▸ **EXERCISE**
From the data below, retype exactly the lines starting with the one that contains "K2AlH4F & P4/mmm" and ending with the one that contains "beta-ZrNCl & - &", both included.

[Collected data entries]
__________________________________________________

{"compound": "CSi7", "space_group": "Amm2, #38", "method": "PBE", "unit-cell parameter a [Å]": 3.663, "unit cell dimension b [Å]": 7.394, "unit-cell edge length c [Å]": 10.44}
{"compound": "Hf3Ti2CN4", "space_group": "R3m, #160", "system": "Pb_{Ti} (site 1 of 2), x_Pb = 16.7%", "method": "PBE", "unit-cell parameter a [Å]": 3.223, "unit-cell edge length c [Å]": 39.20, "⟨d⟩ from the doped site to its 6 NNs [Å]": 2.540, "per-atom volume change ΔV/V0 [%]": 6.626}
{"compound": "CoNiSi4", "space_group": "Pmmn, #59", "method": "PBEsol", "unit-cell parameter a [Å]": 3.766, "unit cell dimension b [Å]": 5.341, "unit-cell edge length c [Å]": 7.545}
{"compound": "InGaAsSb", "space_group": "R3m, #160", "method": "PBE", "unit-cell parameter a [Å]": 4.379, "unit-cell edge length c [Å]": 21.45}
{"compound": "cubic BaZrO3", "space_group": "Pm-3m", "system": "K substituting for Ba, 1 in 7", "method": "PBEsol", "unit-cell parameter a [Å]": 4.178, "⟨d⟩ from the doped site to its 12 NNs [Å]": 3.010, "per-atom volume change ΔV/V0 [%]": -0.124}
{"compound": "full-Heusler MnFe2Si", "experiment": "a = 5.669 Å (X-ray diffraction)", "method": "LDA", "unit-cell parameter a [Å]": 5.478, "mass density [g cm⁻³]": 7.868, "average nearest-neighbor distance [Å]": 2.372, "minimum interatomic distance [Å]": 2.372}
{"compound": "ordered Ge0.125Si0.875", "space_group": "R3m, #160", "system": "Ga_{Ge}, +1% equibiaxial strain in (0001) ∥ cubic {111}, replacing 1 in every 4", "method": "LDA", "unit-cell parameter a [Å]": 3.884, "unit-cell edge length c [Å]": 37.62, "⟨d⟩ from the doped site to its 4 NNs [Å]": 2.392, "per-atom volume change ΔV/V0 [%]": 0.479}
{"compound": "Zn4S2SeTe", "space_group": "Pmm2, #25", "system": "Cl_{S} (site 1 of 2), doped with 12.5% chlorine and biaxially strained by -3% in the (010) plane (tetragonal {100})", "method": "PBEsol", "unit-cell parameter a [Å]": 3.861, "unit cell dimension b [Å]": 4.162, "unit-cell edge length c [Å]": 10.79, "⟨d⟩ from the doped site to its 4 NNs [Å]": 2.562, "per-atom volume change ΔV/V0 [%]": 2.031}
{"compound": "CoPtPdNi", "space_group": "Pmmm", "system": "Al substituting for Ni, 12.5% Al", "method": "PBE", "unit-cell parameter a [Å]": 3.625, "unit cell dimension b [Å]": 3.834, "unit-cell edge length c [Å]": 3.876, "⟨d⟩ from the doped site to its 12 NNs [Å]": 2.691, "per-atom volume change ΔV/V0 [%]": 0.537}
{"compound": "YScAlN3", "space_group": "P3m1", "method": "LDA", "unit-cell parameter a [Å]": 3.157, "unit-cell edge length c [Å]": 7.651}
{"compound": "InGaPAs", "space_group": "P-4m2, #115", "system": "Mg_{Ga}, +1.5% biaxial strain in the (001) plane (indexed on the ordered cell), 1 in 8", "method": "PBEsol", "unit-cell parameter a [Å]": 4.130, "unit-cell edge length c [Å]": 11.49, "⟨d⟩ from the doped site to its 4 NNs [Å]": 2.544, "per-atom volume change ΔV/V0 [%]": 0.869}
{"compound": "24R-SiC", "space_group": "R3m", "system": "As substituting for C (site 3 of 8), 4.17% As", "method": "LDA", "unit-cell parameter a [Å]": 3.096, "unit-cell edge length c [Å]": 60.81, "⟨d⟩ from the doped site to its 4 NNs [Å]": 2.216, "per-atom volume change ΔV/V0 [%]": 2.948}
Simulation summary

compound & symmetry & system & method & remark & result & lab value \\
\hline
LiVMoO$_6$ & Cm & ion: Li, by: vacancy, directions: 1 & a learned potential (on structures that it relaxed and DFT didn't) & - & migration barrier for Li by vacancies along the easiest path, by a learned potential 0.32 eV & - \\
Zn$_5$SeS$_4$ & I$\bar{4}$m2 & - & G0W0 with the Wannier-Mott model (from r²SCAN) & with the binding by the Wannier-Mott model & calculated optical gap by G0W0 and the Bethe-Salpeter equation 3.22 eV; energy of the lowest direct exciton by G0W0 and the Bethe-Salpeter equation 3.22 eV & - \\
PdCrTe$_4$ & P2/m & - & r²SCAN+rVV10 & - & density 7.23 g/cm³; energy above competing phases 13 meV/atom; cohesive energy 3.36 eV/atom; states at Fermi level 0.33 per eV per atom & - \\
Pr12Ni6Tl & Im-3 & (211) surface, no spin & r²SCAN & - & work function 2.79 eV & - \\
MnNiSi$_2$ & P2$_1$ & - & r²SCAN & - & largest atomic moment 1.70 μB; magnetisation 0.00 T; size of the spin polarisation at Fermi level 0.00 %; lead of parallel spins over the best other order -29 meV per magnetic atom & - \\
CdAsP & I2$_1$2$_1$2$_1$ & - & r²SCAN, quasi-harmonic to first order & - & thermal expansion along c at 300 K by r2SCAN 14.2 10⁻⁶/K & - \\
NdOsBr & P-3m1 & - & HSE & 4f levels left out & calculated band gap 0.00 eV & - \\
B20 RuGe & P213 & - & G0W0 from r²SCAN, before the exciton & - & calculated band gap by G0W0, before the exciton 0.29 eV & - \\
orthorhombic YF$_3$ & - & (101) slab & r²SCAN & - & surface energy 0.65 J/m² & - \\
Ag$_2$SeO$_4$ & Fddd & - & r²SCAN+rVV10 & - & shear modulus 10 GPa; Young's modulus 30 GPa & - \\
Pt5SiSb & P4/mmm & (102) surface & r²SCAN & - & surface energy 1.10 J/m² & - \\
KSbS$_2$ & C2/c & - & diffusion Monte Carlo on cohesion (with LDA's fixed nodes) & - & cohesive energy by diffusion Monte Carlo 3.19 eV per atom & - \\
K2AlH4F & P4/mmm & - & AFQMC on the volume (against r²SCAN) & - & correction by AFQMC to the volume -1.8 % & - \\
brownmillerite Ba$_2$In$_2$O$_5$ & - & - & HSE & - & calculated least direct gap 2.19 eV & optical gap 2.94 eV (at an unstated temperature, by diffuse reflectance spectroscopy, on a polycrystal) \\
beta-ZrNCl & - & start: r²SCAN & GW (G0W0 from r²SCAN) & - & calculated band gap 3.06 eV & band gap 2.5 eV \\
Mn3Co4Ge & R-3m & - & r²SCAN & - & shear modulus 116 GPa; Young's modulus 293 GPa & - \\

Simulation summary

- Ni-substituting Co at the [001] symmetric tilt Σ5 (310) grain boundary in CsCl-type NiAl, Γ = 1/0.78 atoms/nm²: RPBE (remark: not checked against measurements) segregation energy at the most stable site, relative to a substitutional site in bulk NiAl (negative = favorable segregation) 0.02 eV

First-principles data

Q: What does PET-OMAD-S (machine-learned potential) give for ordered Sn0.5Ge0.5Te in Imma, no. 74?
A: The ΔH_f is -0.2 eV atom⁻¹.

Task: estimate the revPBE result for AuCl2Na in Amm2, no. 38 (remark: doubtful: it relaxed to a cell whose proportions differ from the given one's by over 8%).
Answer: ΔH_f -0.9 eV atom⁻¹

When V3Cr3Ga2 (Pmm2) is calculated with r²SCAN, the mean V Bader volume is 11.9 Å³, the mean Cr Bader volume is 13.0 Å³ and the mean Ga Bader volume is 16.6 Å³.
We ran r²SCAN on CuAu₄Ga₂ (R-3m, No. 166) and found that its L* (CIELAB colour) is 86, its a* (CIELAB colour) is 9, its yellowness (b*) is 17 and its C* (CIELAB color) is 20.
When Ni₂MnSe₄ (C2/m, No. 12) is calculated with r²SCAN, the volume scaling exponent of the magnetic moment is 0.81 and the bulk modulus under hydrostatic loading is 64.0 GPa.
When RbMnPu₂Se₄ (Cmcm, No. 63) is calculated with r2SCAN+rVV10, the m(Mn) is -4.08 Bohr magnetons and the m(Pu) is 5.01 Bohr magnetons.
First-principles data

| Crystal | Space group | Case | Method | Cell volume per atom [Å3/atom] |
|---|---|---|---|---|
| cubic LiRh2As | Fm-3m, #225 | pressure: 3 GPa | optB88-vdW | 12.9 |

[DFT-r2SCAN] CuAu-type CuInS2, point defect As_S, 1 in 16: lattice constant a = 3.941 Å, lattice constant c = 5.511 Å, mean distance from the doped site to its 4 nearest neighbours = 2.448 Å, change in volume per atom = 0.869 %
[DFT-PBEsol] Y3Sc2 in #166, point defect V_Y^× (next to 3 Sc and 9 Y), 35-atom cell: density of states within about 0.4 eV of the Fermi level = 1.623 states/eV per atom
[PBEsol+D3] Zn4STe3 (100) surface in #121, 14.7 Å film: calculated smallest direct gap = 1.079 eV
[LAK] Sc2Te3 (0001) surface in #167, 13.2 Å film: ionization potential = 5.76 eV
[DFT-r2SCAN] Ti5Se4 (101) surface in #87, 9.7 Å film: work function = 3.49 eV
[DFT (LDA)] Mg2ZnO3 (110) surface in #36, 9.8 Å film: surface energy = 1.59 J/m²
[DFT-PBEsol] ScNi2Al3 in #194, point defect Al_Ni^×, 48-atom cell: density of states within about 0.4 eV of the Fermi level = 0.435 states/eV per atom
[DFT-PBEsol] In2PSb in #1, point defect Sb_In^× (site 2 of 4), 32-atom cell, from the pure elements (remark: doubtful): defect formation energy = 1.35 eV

__________________________________________________

▸ **RESULT OF THIS EXERCISE**
K2AlH4F & P4/mmm & - & AFQMC on the volume (against r²SCAN) & - & correction by AFQMC to the volume -1.8 % & - \\
brownmillerite Ba$_2$In$_2$O$_5$ & - & - & HSE & - & calculated least direct gap 2.19 eV & optical gap 2.94 eV (at an unstated temperature, by diffuse reflectance spectroscopy, on a polycrystal) \\
beta-ZrNCl & - & start: r²SCAN & GW (G0W0 from r²SCAN) & - & calculated band gap 3.06 eV & band gap 2.5 eV \\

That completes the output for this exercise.